If I am not mistaken, a Graph Autoencoder (GAE) uses Inner Product to reconstruct the adjacency matrix of a homogenous graph. I want to build a GAE for heterogeneous graphs, however, they have multiple adjacency matrices for each canonical edge type with unsymmetrical dimensions. How can I reconstruct a heterogeneous graph? Is it even possible?

The easiest way to decode multiple adjacency matrices is to learn a relation-specific bilinear weight for each edge type. Basically you will change the dot product X^\top X in the original formulation to X^\top W Y, where X is the source node type’s latent features, Y is the destination node type’s latent features, and W is a learnable parameter.

1 Like

Thank you!

I want to use HeteroGraphConv for the encoder which aggregates node features from multiple relations. Can the decoder reconstruct the adjacency matrices for each canonical edge type even though the latent features contain features from node types that are not part of the “current” edge type?

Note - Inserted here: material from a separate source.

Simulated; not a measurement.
{"formula": "ZnNi2O3(O2)", "space_group": "C2/m", "property": "electric field gradients and quadrupole couplings", "method": {"name": "r²SCAN+U (U = 2.4 eV on Ni)", "program": "our DFT code", "known_error": "In our tests on 74 crystals, none a known magnet or with a U, 83 quadrupole couplings lay typically 10% from the measured ones, but small ones can be far off, and in four salts with nearly degenerate d orbitals Fe's Mössbauer splittings were mostly 1.6 to 3 times too large."}, "notes": ["The gradients are for atoms at rest. Vzz is the tensor's principal value of largest size. A coupling is the size of eQVzz/h, for the isotope's tabulated quadrupole moment Q (Stone, IAEA, INDC(NDS)-0833, 2021). A site's number counts its element's sites in the structure's order.", "The gradients are those of the magnetic state, whose order, uneven filling of the orbitals or slight distortion can give a site a gradient or an asymmetry that the structure's symmetry forbids. Where it makes a site's atoms differ, the largest is given. An NQR line leaves out the hyperfine field of that order, which would split it.", "The remaining notes are on the crystal's structure and ground state.", "The crystal's O₂ or O₃ groups have unpaired electrons, which r²SCAN+U spreads into a band. The superoxides of K, Rb and Cs are really insulators (Kováčik et al., 2012, arXiv:1206.1423), and this crystal may well be one too.", "r²SCAN+U can choose the wrong magnetic order, or give one to a crystal that really has none."], "caution": "Some of these results are doubtful; see the notes after them.", "values": {"sites": {"Zn": {"Vzz_1e21_V_per_m2": -8.0, "asymmetry": 0.38, "Vzz_axis": "along b", "isotope": "67Zn", "quadrupole_coupling_size_MHz": 23.6, "highest_NQR_line_MHz": 6.89}, "Ni1": {"Vzz_1e21_V_per_m2": 4.93, "asymmetry": 0.39, "isotope": "61Ni", "quadrupole_coupling_size_MHz": 19.3, "highest_NQR_line_MHz": 9.89}, "Ni2": {"Vzz_1e21_V_per_m2": 6.89, "asymmetry": 0.47, "isotope": "61Ni", "quadrupole_coupling_size_MHz": 27.0, "highest_NQR_line_MHz": 14.0}, "O1": {"Vzz_1e21_V_per_m2": 23.0, "asymmetry": 0.94, "isotope": "17O", "quadrupole_coupling_size_MHz": 14.2, "highest_NQR_line_MHz": 3.81}, "O2": {"Vzz_1e21_V_per_m2": 21.3, "asymmetry": 0.46, "isotope": "17O", "quadrupole_coupling_size_MHz": 13.2, "highest_NQR_line_MHz": 3.81}, "O3": {"Vzz_1e21_V_per_m2": -8.38, "asymmetry": 0.36, "isotope": "17O", "quadrupole_coupling_size_MHz": 5.19, "highest_NQR_line_MHz": 1.52}, "O4": {"Vzz_1e21_V_per_m2": -8.81, "asymmetry": 0.43, "isotope": "17O", "quadrupole_coupling_size_MHz": 5.45, "highest_NQR_line_MHz": 1.58}, "O5": {"Vzz_1e21_V_per_m2": -2.98, "asymmetry": 0.28, "isotope": "17O", "quadrupole_coupling_size_MHz": 1.84, "highest_NQR_line_MHz": 0.545}}}, "structure": {"cell": {"a": 10.781, "b": 3.811, "c": 10.431, "beta": 105.19}, "sites": [["Zn", "4i", 0.0955, 0, 0.2144], ["Ni", "4i", 0.2573, 0, 0.6006], ["Ni", "4i", 0.2656, 0, 0.9083], ["O", "4i", 0.0902, 0, 0.6461], ["O", "4i", 0.0938, 0, 0.7738], ["O", "4i", 0.1991, 0, 0.0634], ["O", "4i", 0.212, 0, 0.4089], ["O", "4i", 0.3659, 0, 0.7822]], "relaxed_in": "r²SCAN+U (U = 2.4 eV on Ni)", "starting_structure": "a calculated one from the Alexandria database"}, "ground_state": {"method": "r²SCAN+U", "program": "our DFT code", "energy_above_hull_meV_per_atom": 217, "magnetic_order": "antiferromagnetic", "kind_of_order_is_decided_in_this_method": false}, "notes_on_the_results": {"notes": ["The gradient at Ni1 and Ni2 is less sure than the known error says. In our repeats of gradients over 0.3 × 10²¹ V/m² that passed our other checks, our DFT code's and VASP's sizes differed by over a quarter at 17 of 48 sites of Ni and 12 of 44 of Ir, against 4% of all others.", "At Ni1, Ni2, O1, O2, O3, O4 and O5, a coarser mesh of k-points may change the gradient by up to a quarter, or by 0.04 × 10²¹ V/m² where it is small.", "Where the asymmetry is near 1, Vzz's sign and axis say little.", "The remaining notes are on the crystal's structure and ground state.", "The magnetic order is undecided, since the lowest states are too close to rank with confidence.", "The electrons with a U may settle in several states, and this is the lowest that a search found in this cell."]}, "run_times": {"this_property": ["Our DFT code, r²SCAN+U single point with electric field gradients, 2 runs (32 atoms, spin-polarised): 49 s (120 k-points) and 86 s (240 k-points) on 16 vCPUs (AMD EPYC)."]}}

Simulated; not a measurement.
{"property": "core-level binding energies and their shifts (XPS)", "molecule": "AlMe2Cl", "molecule_name": "chlorodimethylaluminium", "structure_from": "One conformer of a single free molecule, which r²SCAN+rVV10 in our DFT code relaxed from the learned potential OrbMol's. Some such vapours are largely dimers, and some of these compounds may never have been made.", "series": ["Core levels of the methylaluminium chlorides, as free molecules, changing the number of Cl", "Core levels of compounds of Al, as free molecules, changing the ligands", "Core levels of the compounds MMe2Cl, as free molecules, changing the central atom M"], "definition": "A binding energy is the energy that takes one electron out of that atom's core shell, with the other electrons relaxed and the nuclei held, as in the main line of an X-ray photoelectron spectrum (XPS). It counts from the vacuum level. A shift is this line less the other, so that a positive one is a higher binding energy. Its initial-state part is the change in the depth of the shell's Kohn–Sham level without a hole, and its final-state part is the rest, which is negative where the hole is better screened. Satellites, multiplets and vibrations are left out.", "method": "Plane-wave PAW DFT in VASP 6.6.1, in r²SCAN, HSE06, RPBE and PBEsol, all on that one structure, with a cutoff of 450 eV, real-space projectors, Gaussian smearing of 0.05 eV and a cube 15 Å wide, with the Coulomb kernel cut off. The PAW files are Al_GW, C, H and Cl_GW. Each energy is the difference of two self-consistent total energies, with and without the hole (ΔSCF). The hole is spherical and has no spin, and the rest of the core is frozen. The runs have no spin. The electron leaves the molecule. With a hole the bands' fillings are held, with few or no empty bands, so VASP's warnings of too few bands and of their order are expected. The energy is minimised until a step gains under 3 meV, or for at most 40 steps (twice, if those still gain over 30), in PBEsol from the ground state's orbitals, and then in each other functional from the last one's. That aims at the state which grows out of the ground state, though where the hole pulls an empty level down, electrons can drift into it. Charges are Bader's, from critic2, and count the hole's own. They're only a rough guide to a shift, since a hole makes its atom's basin swell, and the border between two atoms of one element moves easily.", "scale": "The calculation gives only differences, so each functional is made to match one measured line of each element, which no shift depends on: Al 2p3/2 at 72.7 eV from the Fermi level in aluminium (as given by Preobrajenski et al., 2021), with HSE06 made to match r²SCAN on AlCl3 gas instead; C 1s at 290.84 eV in CH4 gas (as given by Wang and Chong, 2025); Cl 2p3/2 at 207.39 eV in HCl gas (as given by Beach, 1985).", "known_errors": "Our lab check was on free molecules. r²SCAN missed 90 measured shifts between two gases or two atoms of one by 0.14 eV on average, or 7% of their mean size (HSE06 by 0.16 eV, RPBE by 0.21 eV and PBEsol by 0.17 eV), and by 0.8 at most, and had the right sign in 86 of the 86 of 0.2 eV or more. That met our own marks. It didn't cover all of this molecule's elements. The scale of Al is set in a metallic crystal, and carries over to other materials less well. On such scales r²SCAN's binding energies of gases were off from measurements by -0.1 to +0.1 eV for Sn, -1.2 to -0.3 eV for Ti, -1.1 to -0.3 eV for Cr, +0.3 to +0.4 eV for Fe and +0.2 to +0.9 eV for Co (at most 0.3%), and no other element was tested. A distance between such a line and another element's has that error too, and shifts between like compounds should be surer. In the tests by which we chose the PAW files, r²SCAN's shifts between molecules differed on average from those of all-electron PySCF, whose whole core relaxes, by 0.11 eV for Al (5%; 6 molecules; 0.07 eV in the final-state part alone), 0.06 eV for C (1%; 10 molecules; 0.03 eV in the final-state part alone) and 0.05 eV for Cl (2%; 7 molecules; 0.02 eV in the final-state part alone). A line also depends on its structure: bonds 0.02 Å shorter moved one molecule's Hf 4f by 0.22 eV.", "lines": [{"line": "Al 2p3/2", "atom": "Al1", "which_is": "Al bonded to 2 C and Cl", "atoms_like_it_with_itself": 1, "bond_lengths_ang": {"C": [1.94, 1.94], "Cl": [2.11]}, "binding_energy_eV": {"r²SCAN": 80.45, "HSE06": 80.43, "RPBE": 80.34, "PBEsol": 80.37}, "shifts": [{"from": "free AlCl3's Al bonded to 3 Cl", "eV": {"r²SCAN": -2.18, "HSE06": -2.2, "RPBE": -2.05, "PBEsol": -2.04}, "initial-state_part_in_r²SCAN_eV": -2.27, "final-state_part_in_r²SCAN_eV": 0.09}], "in_r²SCAN": {"bader_charge_without_and_with_the_hole_e": [2.26, 2.31]}}, {"line": "C 1s", "atom": "C2", "which_is": "C bonded to 3 H and Al", "atoms_like_it_with_itself": 2, "bond_lengths_ang": {"H": [1.09, 1.09, 1.09], "Al": [1.94]}, "binding_energy_eV": {"r²SCAN": 289.91, "HSE06": 289.94, "RPBE": 289.88, "PBEsol": 290.0}, "shifts": [{"from": "free CH4's C bonded to 4 H", "eV": {"r²SCAN": -0.93, "HSE06": -0.9, "RPBE": -0.96, "PBEsol": -0.84}, "initial-state_part_in_r²SCAN_eV": -0.04, "final-state_part_in_r²SCAN_eV": -0.89}], "in_r²SCAN": {"bader_charge_without_and_with_the_hole_e": [-0.74, -1.41]}}, {"line": "Cl 2p3/2", "atom": "Cl3", "which_is": "Cl bonded to Al", "atoms_like_it_with_itself": 1, "bond_lengths_ang": {"Al": [2.11]}, "binding_energy_eV": {"r²SCAN": 205.35, "HSE06": 205.33, "RPBE": 205.29, "PBEsol": 205.37}, "shifts": [{"from": "free HCl's Cl bonded to H", "eV": {"r²SCAN": -2.04, "HSE06": -2.06, "RPBE": -2.1, "PBEsol": -2.02}, "initial-state_part_in_r²SCAN_eV": -1.02, "final-state_part_in_r²SCAN_eV": -1.02}], "in_r²SCAN": {"bader_charge_without_and_with_the_hole_e": [-0.83, 0.03]}}], "agreement_of_the_functionals": {"shifts_whose_sign_they_agree_on": 3, "shifts_whose_sign_they_disagree_on": 0, "their_mean_span": "0.12 eV, or 7% of the shifts' mean size"}, "structure": {"about": "In Å. The atoms with lines are numbered.", "atoms": ["Al1 0.00 0.00 0.00", "C2 1.17 1.46 0.50", "Cl3 0.92 -1.86 -0.37", "C -1.93 0.06 -0.20", "H -2.41 -0.64 0.48", "H -2.22 -0.24 -1.21", "H -2.34 1.05 -0.02", "H 0.63 2.38 0.72", "H 1.89 1.67 -0.29", "H 1.76 1.20 1.39"]}, "run_times": ["the ground state of a molecule in VASP, in PBEsol and then RPBE and then r²SCAN and then HSE06 (10 atoms): 139 s on 16 vCPUs (AMD EPYC).", "a core hole of a molecule in VASP, in PBEsol and then RPBE and then r²SCAN and then HSE06, 3 runs (10 atoms): 102 to 148 s each on 16 vCPUs (AMD EPYC, Intel Xeon)."]}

Usually this is fine if you don’t want to learn an edge-type-specific latent feature for every node.

1 Like

Thanks for the answer!

HeteroGraphConv returns only latent features for all destination node types, but the decoder also requires latent features for source node types. How can I get a latent feature for node types that are only sources but not destinations of relations?

You could add reverse edge types. In this case every node type will have an output from HeteroGraphConv.

But in my case, the direction of relations matters so I don’t think I can do that.

I mean, for each directed edge type etype with source-destination tensors (src, dst), you can add a reverse edge type (say, rev-etype) with source destination tensors swapped (i.e. (dst, src)). That way, the direction information is still preserved because the reverse edges are in another edge type.

1 Like

Thanks for the clarification! Is it sufficient if I only add a reverse edge type for edges whose source node is never a destination node?

From a modeling perspective it should be beneficial to add a reverse edge type anyways because you would usually want to allow message flow on the reverse direction.

1 Like

The reconstruction loss during training does not change at all. Do I have to perform some kind of normalization? How does that work for heterogenous graphs?

Usually it may be because of implementation bugs such as dimensionality mismatch. I would suggest you

  • Step into your code and see if the shapes of every intermediate variables are working as intended (pudb, PyCharm, VSCode etc. all work for this purpose).
  • Try overfitting your model on a small example (e.g. a smaller graph or a single batch) and see if the loss decreases. If not then there is a bug in your implementation either in your code or mathematically.

This topic was automatically closed 30 days after the last reply. New replies are no longer allowed.